I came to the Pratchett game late, and I’m getting through it slowly. It’s not that I don’t like it, quite the opposite…Pratchett has become one of my favorite comfort authors in recent years. The problem is that I buy about 90% of my books at second-hand book stores…and none of you bastards are selling back your Pratchett books! It’s like people covet them as precious things to be re-read over and over or something…but I acquire them bit-by-bit. With this one done, I’ve read all of the “Starter Books” from the Discworld Reading Order Guide but Maurice (which doesn’t seem essential at this point), and several others along the various storylines. Guards! Guards! is one of the Pratchett novels I’ve often seen cited as one of the favorites of Pratchett devotees, and I can easily see why. Like Small Gods (the first Discworld novel I read), this book blends classic humor, parody of fantasy genre conventions, and genuinely insightful social commentary with graceful ease. Funny books that also make you think. It introduces a host of characters important to the Discworld Milieu, like Carrot, the hypercompetent and charismatic but forcefully naive young man of mysterious ancestry who was raised by dwarves. And Vimes, the Captain of the Guard with a drinking problem and a genuine love for his squalid city hidden under years of dereliction and neglect. It’s also got conspiracies, magic, police work, lots and lots of dragons, romance, and an Orangutan.
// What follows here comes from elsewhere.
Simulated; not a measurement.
{"formula": "Mo2C", "space_group": "P-31m", "property": "pair of antisites", "of": {"defect": "C and Mo on each other's sites", "ends_as": "another defect, in which an exchanged atom lies far from the site that it was given", "charge": 0}, "method": {"name": "r²SCAN supercell, relaxed in a fixed cell", "program": "dft", "known_error": "It wasn't checked against measurement; in seven tests a larger cell changed it by up to 0.34 eV, and may change it by more where the two atoms aren't neighbours or leave their sites."}, "notes": ["Two nearby atoms of unlike elements, from among C and Mo, were exchanged in a supercell of 72 atoms that repeats every 9.5 Å, and all atoms were relaxed in the fixed cell.", "An element's sites are numbered in the order in which the structure lists them."], "caution": "Some of these results are doubtful; see the notes after them.", "structure": {"cell": {"a": 5.214, "c": 4.756}, "sites": [["Mo", "6k", 0.3333, 0, 0.2485], ["C", "1a", 0, 0, 0], ["C", "2d", "1/3", "2/3", 0.5]], "relaxed_in": "r²SCAN", "starting_structure": "a calculated one from the Open Quantum Materials Database"}, "values": {"energy_to_exchange_two_nearby_atoms_eV": 8.87}, "ground_state": {"method": "r²SCAN", "program": "dft", "energy_above_hull_meV_per_atom": 19, "magnetic_order": "none"}, "notes_on_the_results": {"notes": ["The cheapest pair that stays exchanged is C2–Mo (3.96 Å), whose exchange takes 8.87 eV.", "The exchanged Mo ends 1.4 Å and the exchanged C ends 1.6 Å from the site that it was given, so the energy is that of what the swap turns into, and not of a plain pair of antisites. The distances that shorten by 0.4 Å or more, to under 3.6 Å, are 1 Mo–Mo from 2.93 to 2.34 Å, 2 Mo–Mo from 3.01 to 2.52 Å, 1 Mo–Mo from 4.20 to 2.70 Å, 4 C–Mo from 2.97 to 2.19 Å, 1 Mo–Mo from 3.68 to 2.94 Å, 1 C–C from 2.11 to 1.47 Å and 19 more, which may include new bonds. Besides, 1 C and 3 Mo move by 0.8 to 1.7 Å.", "A learned potential (PET-OMat) gave DFT its first guesses. It also pushed the atoms around this pair to look for other minima, and the lowest that it reached in that way led DFT to the form that counts. Also relaxed: C1–Mo (3.97 Å), 0.41 eV higher; C2–Mo (3.96 Å) from its first guess, 0.54 eV higher; C1–Mo (3.67 Å), 0.59 eV higher. That comparison is only on the relaxation's coarser k-points. C2–Mo (2.11 Å) and C1–Mo (2.10 Å) don't count, since on relaxing one of the two atoms goes back to its own site. A further pair was relaxed only with that potential, which can't rule out C2–Mo (3.68 Å).", "The remaining notes are on the crystal's structure and ground state.", "The crystal lies 19 meV per atom above another structure of this formula, one from the Materials Project in space group Pbcn."]}, "run_times": {"this_property": ["The learned potential PET-OMat, relaxations of a supercell with an antisite pair, 2 runs (72 atoms): 28 s (2 defect positions) and 68 s (4 defect positions) on 16 vCPUs (Intel Xeon).", "r²SCAN relaxation in a fixed cell, 8 runs (72 atoms, 3×3×3 k-mesh): from 1.9 min (5 steps) to 7.4 min (16 steps) on 16 vCPUs (AMD EPYC), summing to 29 min.", "r²SCAN single point, 15 runs (72 atoms): from 2.0 min (3×3×3 k-mesh, spin-polarised) to 6.1 min (192 k-points) on 16 vCPUs (AMD EPYC), summing to 41 min.", "r²SCAN single point (9 atoms, 1,536 k-points): 3 s on one H100 GPU.", "r²SCAN single point (9 atoms, 6×6×6 k-mesh): 7 s on 4 vCPUs (Intel Xeon Platinum 8488C).", "Together these used 19 vCPU-hours and 3 s of an H100.", "Its runs, timed or not, include those on the perfect crystal."]}}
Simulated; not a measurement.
{"formula": "PrCr2Al20", "space_group": "Fd-3m", "property": "orbital make-up of the electronic states", "method": {"name": "r²SCAN, with Löwdin's projections of the states", "program": "our DFT code", "known_error": "In our tests on 61 crystals, our DFT code and VASP agreed within 0.05 eV on a centre and 1 point on a share nine times in ten, but another choice of orbitals often changes a share by 10 to 60% of itself, and typically moves a centre by 0.1 eV, or by 0.3 for an early metal's d and 0.7 for a metal's p."}, "notes": ["Our DFT code projects the states on free atoms' orbitals, made orthogonal by Löwdin's method, and our own script averages over energy, so counts and shares are approximate.", "A shell's centre is the mean energy of the middle 80% of its filled states, over all its element's atoms, and its marks are the means around their 10% and 90% points. Its count includes its share of the bonds, so a formally empty shell has one too.", "Energies are from the Fermi level, and states are counted down to −17 eV. A shell may have gaps between its marks, so its centre is a mean and needn't be a level. Weight in a distant band can pull a mark far out, and the centre too.", "Densities of states are of both spins, and are converged to about 5%, except beside narrow peaks and in dips. Those at the Fermi level are averaged over about 0.1 eV, so beside a steep edge they take in its tail.", "The rest of the states lies in shells that aren't named, such as most elements' outer s, or in no orbital, as between the atoms. Most metals' empty p shells aren't projected on, so their neighbours' counts and shares take in part of that weight.", "The d shell of Pr is wide enough to take in part of the neighbours' states, so its weight in the filled states and at the Fermi level can be too high.", "The remaining notes are on the crystal's structure and ground state.", "Pr is calculated as trivalent, with its 4f electrons held in the core, so their moment and levels are left out. Its PAW file is pslibrary's, regenerated with an added f projector that was set by agreement with VASP.", "r²SCAN puts the magnetic metals Cr, Fe and Co too low in energy beside many of their compounds, so one that has been made can seem unstable, most of all where that element is among its competing phases.", "r²SCAN can give a metal moments that are too large, or that the real one lacks, and can choose the wrong order."], "structure": {"origin_choice": 2, "cell": {"a": 14.418}, "sites": [["Pr", "8a", 0.125, 0.125, 0.125], ["Cr", "16d", 0.5, 0.5, 0.5], ["Al", "16c", 0, 0, 0], ["Al", "48f", 0.489, 0.125, 0.125], ["Al", "96g", 0.0579, 0.0579, 0.3276]], "relaxed_in": "r²SCAN", "starting_structure": "a measured one from the Crystallography Open Database"}, "values": {"filled_shells": {"Pr 5d": {"electrons_per_atom": 2.8, "centre_eV": -3.07, "lower_mark_eV": -6.2, "upper_mark_eV": -0.7}, "Cr 3d": {"electrons_per_atom": 5.6, "centre_eV": -2.26, "lower_mark_eV": -4.6, "upper_mark_eV": -0.6}, "Al 3p": {"electrons_per_atom": 2.1, "centre_eV": -4.36, "lower_mark_eV": -8.7, "upper_mark_eV": -1.0}}, "states_at_the_fermi_level_per_eV_per_atom": 0.42, "mean_states_per_eV_per_atom_in_ranges_from_the_fermi_level": {"−1.5 to 0 eV": 0.35, "−0.3 to 0 eV": 0.38, "0 to 0.3 eV": 0.37, "0 to 1.5 eV": 0.47}, "shares_at_the_fermi_level_percent": {"Al 3p": 47, "Cr 3d": 19, "Pr 5d": 6, "the rest": 29}, "states_at_the_fermi_level_per_eV_per_atom_of_its_element": {"Pr 5d": 0.56, "Cr 3d": 0.91, "Al 3p": 0.23}}, "ground_state": {"method": "r²SCAN", "program": "our DFT code", "energy_above_hull_meV_per_atom": 13, "magnetic_order_without_4f_moments": "ferromagnetic"}, "notes_on_the_results": {"notes": ["Within 1.5 eV of the Fermi level the density of states, per eV and atom and averaged over about 0.1 eV, is highest (0.53) at +0.80 eV. Within 1.5 eV of the Fermi level it is lowest (0.24) at −1.15 eV."]}, "run_times": {"this_property": ["Our DFT code, r²SCAN single point with density of states (46 atoms, 5×5×5 k-mesh, 8×8×8 k-mesh for the density of states, spin-polarised): 94 s on 16 vCPUs (AMD EPYC)."]}}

A Librarian Orangutan. An Irritable Librarian Orangutan, even. I enjoyed this book a lot, although I think I actually enjoyed Men At Arms more (Yes, I read it out of order, and No, it obviously didn’t impact on my enjoyment of it overly much), and would certainly second the opinion of the many others who recommend this as a good place to start reading Pratchett. I also think this is probably a good book to get a certain subset of folks who don’t typically read fantasy into the genre, specifically those who enjoy detective and police stories. So if any of the above sounds appealing (and if it doesn’t I assure you it’s my poor talents at fault), read this book.